(Selected extract Opens)
From a system standpoint, you mentioned Western Gas as a system that most of the wells from the CS program will flow into.

So as you look through planning out to 2019 and beyond, what’s the -- 2018 what’s the infrastructure that’s in place today support, just wanted to get your thoughts on how you’re planning the midstream size as you look into the out years?.

Mark Erickson

So we’re planning our development and we have been starting in the back half of 2017 around any midstream constraints that we could possibly see which is why the most of wells or all the wells returning on in the first half of this year are going into a different system.

There are other players in the basis as well, private companies that are looking to build out robust midstream systems down in the southern part of the fields, especially around the Hawkeye area. So we’re in negotiations with those.

But really the main constraints that we see were in the northern part of our position and really in the first half of 2018, but we think the plan that DCP has going forward with the next few plans should alleviate that..
(Selected extract Closes)
What you should do:
In the transcript excerpt, which company's plan does Mark Erickson expect to ease the main midstream constraints?
(Information supplied Opens)
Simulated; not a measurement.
{"formula": "RbFe2F6", "space_group": "Pnma", "property": "relaxed structure and formation energy", "method": {"name": "r²SCAN+U (U = 2.5 eV on Fe)", "program": "dft", "known_error": "On oxides and halides with a U in our tests, it missed measured formation enthalpies by 0.03 eV per atom and volumes by 1% on average. Its competing phases and elements may have used any of our builds. Put on one zero, their energies agreed within 0.13 meV per atom in nine of ten, but about one magnetic run in fifty ended in another state."}, "notes": ["A learned potential took the relaxation's first steps, and DFT finished it. No distortion of lower symmetry was looked for, except any that an order of spins or orbitals brings, so the crystal may be unstable against one.", "The hull is built from a list of measured and predicted phases of these elements, in the same method. Most of those were relaxed by a learned potential and then loosely by DFT, which in a few left the potential's cell as it was.", "The energies of the metals with a U, and of O₂, F₂ and Cl₂, each have a shift that is fitted to measured formation enthalpies.", "In our tests on fluorides of Cr and Co, the method favoured the metal's higher valence by about 0.2 eV per metal atom, which bears on the energy above the hull.", "A label such as Fe1 counts that element's sites, in the structure's order.", "The formation energy is relative to bcc Rb, Fe's fitted energy and F₂'s fitted energy.", "In our tests on five chlorides and bromides, the gap in r²SCAN with a U was up to 1.5 eV too narrow. We have tested no fluoride, whose gap may be several eV too narrow.", "r²SCAN+U can choose the wrong magnetic order, or give one to a crystal that really has none."], "caution": "Some of these results are doubtful; see the notes after them.", "values": {"formation_energy_eV_per_atom": -2.747, "energy_above_hull_meV_per_atom": 0, "band_gap_eV": 0.89, "gap_is_direct": true, "least_direct_gap_eV": 0.89, "density_g_per_cm3": 3.9, "volume_Å3_per_atom": 14.71, "magnetic_order": "antiferromagnetic", "kind_of_order_is_decided_in_this_method": true, "net_moment_μB_per_formula_unit": 0.0, "dimensions_of_bonding": 3, "is_polar": false, "nearest_neighbours_Å": {"Fe–F": 1.92, "Rb–F": 2.9}, "neighbours": {"Rb": "11 F at 2.90 to 3.53 Å [2 more F at 3.78 Å]", "Fe1": "6 F (2 at 1.92, 2 at 1.93 and 2 at 1.96 Å) [FeF₆ octahedron]", "Fe2": "6 F at 1.96 to 2.14 Å [FeF₆ octahedron, angles 81 to 114°]", "F1 and F3": "2 Fe at 1.92 to 2.14 Å (125 to 145° apart) and 2 Rb at 3.01 to 3.53 Å", "F2": "2 Fe at 1.96 and 2.01 Å (124° apart) and 1 Rb at 2.90 Å", "F4": "2 Fe at 1.93 and 2.12 Å (129° apart) and 2 Rb at 3.01 Å"}, "shortest_distances_of_other_pairs_Å": {"Fe–Fe": 3.51, "Rb–Fe": 3.82}, "lowest_mixture_of_other_formulas": [{"formula": "RbFeF4", "space_group": "Pbcm", "share_of_atoms": 0.667, "formation_energy_eV_per_atom": -2.836, "structure_is_from": "the Materials Project"}, {"formula": "FeF2", "space_group": "P4_2/mnm", "share_of_atoms": 0.333, "formation_energy_eV_per_atom": -2.537, "structure_is_from": "the Materials Project"}], "energy_above_that_mixture_meV_per_atom": -10}, "measured": ["Measured at an unlisted temperature: a = 7.018 Å, b = 7.450 Å and c = 10.177 Å (Kim et al., Chemical Science, 2011; COD 1515134). The relaxed volume is 0.5% smaller. In the measured cell, the relaxed fractional coordinates put every atom within 0.06 Å of its measured place.", "The measured magnetic order is antiferromagnetic, at low temperature (quoted by Liu et al., Journal of Physics Condensed Matter, 2017).", "The measured Néel temperature is 16 K, from the magnetic susceptibility, on a powder (Kim, thesis, 2014).", "The measured Weiss temperature is −272 K, from the magnetic susceptibility, on a powder (Kim, thesis, 2014).", "A real order can be non-collinear, or repeat over a longer distance than any of the few arrangements that are calculated.", "Measured: volume 14.78 Å³/atom (296 K, diffraction)."], "structure": {"cell": {"a": 6.973, "b": 7.469, "c": 10.166}, "sites": [["Rb", "4c", 0.0061, 0.25, 0.3786], ["Fe", "4a", 0, 0, 0], ["Fe", "4c", 0.2005, 0.25, 0.7299], ["F", "4c", 0.0682, 0.25, 0.0343], ["F", "4c", 0.4309, 0.25, 0.8404], ["F", "8d", 0.1212, 0.0094, 0.8302], ["F", "8d", 0.2429, 0.5644, 0.0776]], "relaxed_in": "r²SCAN+U (U = 2.5 eV on Fe)", "before_relaxation": {"source": "a measured one from the Crystallography Open Database", "space_group": "Pnma", "cell": {"a": 7.018, "b": 7.45, "c": 10.177}, "sites": [["Rb", "4c", 0.008, 0.25, 0.378], ["Fe", "4a", 0, 0, 0], ["Fe", "4c", 0.2033, 0.25, 0.7315], ["F", "4c", 0.0641, 0.25, 0.035], ["F", "4c", 0.4358, 0.25, 0.8384], ["F", "8d", 0.1263, 0.0104, 0.8339], ["F", "8d", 0.2364, 0.5633, 0.0812]]}}, "notes_on_the_results": {"notes": ["Through its 6 F, each Fe shares corners with 6 Fe (Fe–F–Fe 124 to 145°). That count leaves out Rb.", "Another structure of this formula, one built by analogy with a form of CsFe₂F₆, in space group I4_1/amd, lies 33 meV per atom above the crystal.", "The relaxed crystal is itself among the listed phases, one from the Materials Project, and the Materials Project or the COD lists a sample in its space group.", "Occupations of the d shells' natural orbitals, out of 1 for each spin, with U = 2.5 eV on Fe: Fe1, majority 0.99 × 5 and minority 0.22, 0.19, 0.09, 0.08 × 2; Fe2, majority 1.00 × 3, 0.99 × 2 and minority 0.98, 0.10, 0.06, 0.03 × 2.", "The electrons with a U may settle in several states, and this is the lowest that a search found in this cell.", "The band gap is direct, at the zone-boundary point k = (0, 0.5, 0.5). Here k is in the reciprocal axes of the conventional cell."]}, "run_times": {"relaxation_and_ground_state": ["The learned potential PET-OMat, first guess at the structure, which DFT may not use (36 atoms): 10 s on 4 vCPUs (AMD EPYC).", "r²SCAN+U single point, 45 runs (spin-polarised): from 15 s (36 atoms, 24 k-points) to 79 s (36 atoms, 72 k-points) on 16 vCPUs (AMD EPYC), summing to 26 min.", "r²SCAN+U single point, 3 runs (36 atoms, light settings): from 42 s to 54 s (both of those: 12 k-points, spin-polarised) on 4 vCPUs (AMD EPYC), summing to 2.4 min.", "r²SCAN+U search for the lowest filling of the orbitals, 2 runs (36 atoms, spin-polarised, light settings): 71 s (8 k-points) and 7.4 min (4 k-points) on 4 vCPUs (AMD EPYC).", "r²SCAN+U relaxation, 3 runs (36 atoms, 36 k-points, spin-polarised): from 51 s to 2.7 min (both of those: 8 steps) on 16 vCPUs (AMD EPYC), summing to 4.9 min.", "r²SCAN+U single point with band energies, 2 runs (36 atoms, 72 k-points, spin-polarised): 82 s (bands at 36 k-points) and 1.9 min (bands at 97 k-points) on 16 vCPUs (AMD EPYC).", "Together these used 9.8 vCPU-hours."]}}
(Information supplied Closes)
Your response:
DCP